CHRISTOPHER MARLOWE — John Bakeless—Morrow ($3.75).

Contemporary books on Elizabethan literature range all the way from scholarly volumes, complete with footnotes and a dozen suggested readings for doubtful passages, to out & out romances telling tall tales of the Mermaid Tavern in phoney blank verse. Between these two extremes there are a few studies like Logan Pearsall Smith’s On Reading Shakespeare, designed for readers who want to know what modern scholarship has unearthed, but do not want to spend their lives studying such academic posers as what Shakespeare meant by “a mermaid on a dolphin’s back,” or why Gabriel Harvey hated Christopher Marlowe.

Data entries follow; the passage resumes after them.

| crystal | space group | case | method | remark | result |
|---|---|---|---|---|---|
| Nb2V3Fe | P63/mmc | neutral V vacancy, 36-atom cell, from the pure elements | PET-OMat-S (machine-learned potential) | - | defect formation energy 2.57 eV |
| CuNiNb₆ | #139 | (100)-oriented surface, 11.6 Å film | HISS | doubtful: it includes the strain energy of another functional's geometry | surface energy σ 2.41 J m-2 |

Calculated properties

[r²SCAN] Ag3 Ba2 Ga5 (space group P-4m2): shear modulus G = 18.4 GPa, E-modulus = 49.5 GPa, Poisson's ratio σ = 0.35, density ρ = 6.76 g/cm^3, bulk modulus under hydrostatic loading = 54.3 GPa, universal anisotropy index A^U = 0.08
[r²SCAN] Se3 Y4 Zn1 (space group I4/mmm): shear modulus G = 44.5 GPa, E-modulus = 111 GPa, Poisson's ratio σ = 0.25, density ρ = 5.63 g/cm^3, bulk modulus under hydrostatic loading = 74.2 GPa, universal anisotropy index A^U = 1.2
[r2SCAN+rVV10] Ce1 Cs1 P2 S6 (space group P21/c): shear modulus G = 11.5 GPa, E-modulus = 30.0 GPa, Poisson's ratio σ = 0.31, density ρ = 3.38 g/cm^3, bulk modulus under hydrostatic loading = 25.5 GPa, universal anisotropy index A^U = 1.1
[r²SCAN] TiFeCoIn (space group F-43m): shear modulus G = 75.9 GPa, E-modulus = 191 GPa, Poisson's ratio σ = 0.26, density ρ = 8.02 g/cm^3, bulk modulus under hydrostatic loading = 133 GPa, universal anisotropy index A^U = 0.25
[r²SCAN] Rh3 Ru1 V2 (space group P2/m): shear modulus G = 128 GPa, E-modulus = 329 GPa, Poisson's ratio σ = 0.29, density ρ = 10.5 g/cm^3, bulk modulus under hydrostatic loading = 261 GPa, universal anisotropy index A^U = 0.19
[r²SCAN] Ba1 Hf1 P2 (space group R-3m): shear modulus G = 48.6 GPa, E-modulus = 120 GPa, Poisson's ratio σ = 0.24, density ρ = 6.38 g/cm^3, bulk modulus under hydrostatic loading = 76.2 GPa, universal anisotropy index A^U = 0.95
[r²SCAN] Al1 Bi1 Pd6 (space group P4/mmm): shear modulus G = 53.7 GPa, E-modulus = 145 GPa, Poisson's ratio σ = 0.35, density ρ = 11.5 g/cm^3, bulk modulus under hydrostatic loading = 160 GPa, universal anisotropy index A^U = 0.33
[r2SCAN+rVV10] C12H8O4 (space group P-1): shear modulus G = 11.8 GPa, E-modulus = 30.9 GPa, Poisson's ratio σ = 0.31, density ρ = 1.65 g/cm^3, bulk modulus under hydrostatic loading = 14.9 GPa, universal anisotropy index A^U = 37
[r²SCAN] O3 Pb1 Ti1 (space group C2/c): shear modulus G = 29.6 GPa, E-modulus = 71.8 GPa, Poisson's ratio σ = 0.21, density ρ = 6.34 g/cm^3, bulk modulus under hydrostatic loading = 36.0 GPa, universal anisotropy index A^U = 1.9; vs measured: O3 Pb1 Ti1 (P4mm): Young's modulus = 81 GPa (298 K); O3 Pb1 Ti1 (phase not stated): Poisson's ratio = 0.2 (approximate, ceramic with O3 Pb1 Ti1 main phase); O3 Pb1 Ti1 (tetragonal perovskite, P4mm): bulk modulus = 88 GPa (single crystal, Brillouin light scattering); O3 Pb1 Ti1 (tetragonal, P4mm): density = 7.94 g/cm³ (calculated from crystal structure)
[r²SCAN] Ba2Mg4Sn3Bi (space group P-4m2): shear modulus G = 24.0 GPa, E-modulus = 59.9 GPa, Poisson's ratio σ = 0.25, density ρ = 5.19 g/cm^3, bulk modulus under hydrostatic loading = 40.0 GPa, universal anisotropy index A^U = 0.08
[r²SCAN] Au1 Hf1 Si1 (space group C2/m): shear modulus G = 61.8 GPa, E-modulus = 165 GPa, Poisson's ratio σ = 0.33, density ρ = 13.1 g/cm^3, bulk modulus under hydrostatic loading = 164 GPa, universal anisotropy index A^U = 0.25
[r²SCAN] F8 Sr1 Y2 (space group C2/m): shear modulus G = 26.7 GPa, E-modulus = 72.9 GPa, Poisson's ratio σ = 0.37, density ρ = 4.78 g/cm^3, bulk modulus under hydrostatic loading = 89.0 GPa, universal anisotropy index A^U = 8.9
[r²SCAN] YFeC2 (space group Amm2): shear modulus G = 94.0 GPa, E-modulus = 234 GPa, Poisson's ratio σ = 0.24, density ρ = 5.63 g/cm^3, bulk modulus under hydrostatic loading = 146 GPa, universal anisotropy index A^U = 0.46
[r²SCAN] Cu1 Ga5 S8 (space group P-42m): shear modulus G = 32.3 GPa, E-modulus = 80.5 GPa, Poisson's ratio σ = 0.25, density ρ = 3.85 g/cm^3, bulk modulus under hydrostatic loading = 52.6 GPa, universal anisotropy index A^U = 0.97
[r²SCAN] Fe1 Mo1 P1 (space group Pnma): shear modulus G = 154 GPa, E-modulus = 391 GPa, Poisson's ratio σ = 0.27, density ρ = 8.48 g/cm^3, bulk modulus under hydrostatic loading = 284 GPa, universal anisotropy index A^U = 0.12
[r²SCAN] PbZrO3 (space group Pbam): shear modulus G = 69.5 GPa, E-modulus = 176 GPa, Poisson's ratio σ = 0.27, density ρ = 8.00 g/cm^3, bulk modulus under hydrostatic loading = 122 GPa, universal anisotropy index A^U = 0.11; vs measured: density = 8.3 g/cm³, bulk modulus = 154 GPa (orthorhombic (I), Birch-Murnaghan fit with K' fixed at 4, high-pressure X-ray diffraction)
[r²SCAN] SmAsO4 (space group I41/a): shear modulus G = 70.1 GPa, E-modulus = 183 GPa, Poisson's ratio σ = 0.30, density ρ = 6.52 g/cm^3, bulk modulus under hydrostatic loading = 154 GPa, universal anisotropy index A^U = 0.41
[r2SCAN+rVV10] BaP3 (space group P21/c): shear modulus G = 26.6 GPa, E-modulus = 66.8 GPa, Poisson's ratio σ = 0.25, density ρ = 3.83 g/cm^3, bulk modulus under hydrostatic loading = 44.6 GPa, universal anisotropy index A^U = 0.58
[r²SCAN] Ag3 F7 Sn1 (space group Cm): shear modulus G = 9.8 GPa, E-modulus = 27.9 GPa, Poisson's ratio σ = 0.42, density ρ = 6.08 g/cm^3, bulk modulus under hydrostatic loading = 56.3 GPa, universal anisotropy index A^U = 2.4
[r²SCAN] Na3P3O6N3H3·H2O (space group C2): shear modulus G = 21.5 GPa, E-modulus = 54.7 GPa, Poisson's ratio σ = 0.27, density ρ = 2.40 g/cm^3, bulk modulus under hydrostatic loading = 40.2 GPa, universal anisotropy index A^U = 0.24
[r²SCAN] Zr2Pd2In (space group P42/mnm): shear modulus G = 46.4 GPa, E-modulus = 125 GPa, Poisson's ratio σ = 0.35, density ρ = 8.80 g/cm^3, bulk modulus under hydrostatic loading = 139 GPa, universal anisotropy index A^U = 0.09
[r²SCAN] Cu1 La1 Pt1 Y1 (space group Amm2): shear modulus G = 21.7 GPa, E-modulus = 59.6 GPa, Poisson's ratio σ = 0.37, density ρ = 8.58 g/cm^3, bulk modulus under hydrostatic loading = 77.4 GPa, universal anisotropy index A^U = 0.24
[r²SCAN] Mn1 Ni2 V1 (space group I4/mmm): shear modulus G = 89.6 GPa, E-modulus = 229 GPa, Poisson's ratio σ = 0.28, density ρ = 7.90 g/cm^3, bulk modulus under hydrostatic loading = 169 GPa, universal anisotropy index A^U = 1.8
[r²SCAN] Be13 Ho1 (space group Fm-3c): shear modulus G = 133 GPa, E-modulus = 288 GPa, Poisson's ratio σ = 0.08, density ρ = 3.57 g/cm^3, bulk modulus under hydrostatic loading = 115 GPa, universal anisotropy index A^U = 0.03; vs measured: density = 3.51 g/cm³ (X-ray density)
[r²SCAN] Ca1 Hf1 O8 P2 (space group C2/m): shear modulus G = 49.7 GPa, E-modulus = 121 GPa, Poisson's ratio σ = 0.22, density ρ = 4.33 g/cm^3, bulk modulus under hydrostatic loading = 63.1 GPa, universal anisotropy index A^U = 1.0
[r²SCAN] Mg4SnN4 (space group P-1): shear modulus G = 70.4 GPa, E-modulus = 176 GPa, Poisson's ratio σ = 0.25, density ρ = 3.98 g/cm^3, bulk modulus under hydrostatic loading = 118 GPa, universal anisotropy index A^U = 0.50
[r2SCAN+U] Mg3FeO6 (space group R-3): shear modulus G = 49.2 GPa, E-modulus = 132 GPa, Poisson's ratio σ = 0.34, density ρ = 3.64 g/cm^3, bulk modulus under hydrostatic loading = 140 GPa, universal anisotropy index A^U = 0.58
[r²SCAN] Au1 Ca6 Rh1 Sr2 (space group Fm-3m): shear modulus G = 13.9 GPa, E-modulus = 35.3 GPa, Poisson's ratio σ = 0.27, density ρ = 3.12 g/cm^3, bulk modulus under hydrostatic loading = 25.9 GPa, universal anisotropy index A^U = 0.29
[r2SCAN+U] Ag1 F8 Ni2 Zn1 (space group C2/m): shear modulus G = 30.4 GPa, E-modulus = 83.4 GPa, Poisson's ratio σ = 0.37, density ρ = 5.06 g/cm^3, bulk modulus under hydrostatic loading = 106 GPa, universal anisotropy index A^U = 2.9
[r²SCAN] La1 N1 O1 Sr1 (space group R3m): shear modulus G = 53.6 GPa, E-modulus = 137 GPa, Poisson's ratio σ = 0.28, density ρ = 5.87 g/cm^3, bulk modulus under hydrostatic loading = 103 GPa, universal anisotropy index A^U = 0.20
[r2SCAN+rVV10] La2 N1 Sn1 Y1 (space group P4/mmm): shear modulus G = 46.8 GPa, E-modulus = 118 GPa, Poisson's ratio σ = 0.26, density ρ = 6.64 g/cm^3, bulk modulus under hydrostatic loading = 81.6 GPa, universal anisotropy index A^U = 0.40
[r²SCAN] Gd4Hf3O12 (space group P-1): shear modulus G = 80.8 GPa, E-modulus = 209 GPa, Poisson's ratio σ = 0.30, density ρ = 8.74 g/cm^3, bulk modulus under hydrostatic loading = 170 GPa, universal anisotropy index A^U = 0.19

John Bakeless adds to this small list a careful, 404-page biography of Marlowe that pulls together a mass of recently discovered Marlowe material, explodes a few hoary Marlowe legends, but leaves the poet as mysterious and romantic as ever. Making a studious attempt to avoid scholarly language, Mr. Bakeless nevertheless spends much time answering earlier scholars, tracks many incorrect interpretations down many blind alleys.

Although it includes an exhaustive account of Marlowe’s college years, largely based on the Cambridge “Buttery Book” that lists Marlowe’s modest spendings for bread and beer, Christopher Marlowe reaches its high point in its account of the poet’s death. Until Dr. John Leslie Hotson published the coroner’s inquest on Marlowe twelve years ago, uncovering a 330-year-old mystery, biographers had been forced to accept the legend that had him killed in a brawl over an anonymous “lewd wench” in an unnamed London tavern. Early Puritan writers considered Marlowe’s terrible end at the age of 29 and at the height of his fame a just punishment for his atheism, wrote “See what a hooke the Lord put in the nostrils of this barking dogge!” but unfortunately did not give details. Strait-laced Victorians tended to emphasize Marlowe’s dissolute habits in explaining his early death. Because Marlowe’s patron was a Walsingham, and Sir Francis Walsingham was chief of Elizabeth’s highly-developed secret service, there was a theory that Marlowe had been a confidential government agent, was killed because he knew too much. If this theory could be proved it would drastically revise contemporary versions of Elizabethan literary life, suggesting that poets were more deeply involved with politics than is now known.

Cautiously pointing out that the circumstances of Marlowe’s death may have been accidental. John Bakeless’ version nevertheless supports those who believe that Marlowe was a spy. On May 30. 1593. Marlowe had been in London for six years. He had written three sensationally successful tragedies, including Tamburlaine, “the most important event in the history of English literature,” and his most recent play. Edward the Second, while not as successful as his first, showed greater mastery of his art. Leaving London to escape the plague, he had been recalled by the authorities two weeks before. At ten in the morning of May 30. with two government agents and a London thief, the prominent young playwright visited Dame Eleanor Bull’s tavern, took a private room, ate dinner, walked in a private garden with his strange companions.

If Marlowe was actually killed for political reasons, his associates were the men to do it. One was a shady figure named Ingram Frizer, once a confidence man, employed by Marlowe’s patron; one was a thief named Nicholas Skeres, who was mixed up in one of the Catholic conspiracies around Mary Queen of Scotland, and finally jailed for taking part in Essex uprising against Elizabeth. The third, Robert Poley, an important figure in the British secret service, had returned that morning from a confidential mission abroad. He had become Walsingham’s agent after a term in jail, had wormed his way into intimacy with the leaders of the Catholic party, intercepted their secret correspondence with Mary when they were plotting Elizabeth’s overthrow.

According to the inquest, which may have been a whitewash, these four conspirators stayed at Dame Bull’s tavern all day. At six o’clock they ate supper in their private room. Marlowe stretched out on the bed and the others, facing him, began playing backgammon. Frizer’s dagger was hanging over the back of a chair within Marlowe’s reach. Marlowe and Frizer may have argued over the bill. Poley may have been under orders to get Marlowe drunk and kill him. But the coroner’s account has it that Marlowe grabbed Frizer’s knife, whereupon the blade was turned upon himself, pushed down, entering the flesh above the right eye and plunging two inches into the frontal lobe of a brain that had been, until that instant, as powerful, creative, original, as any in the history of English literature.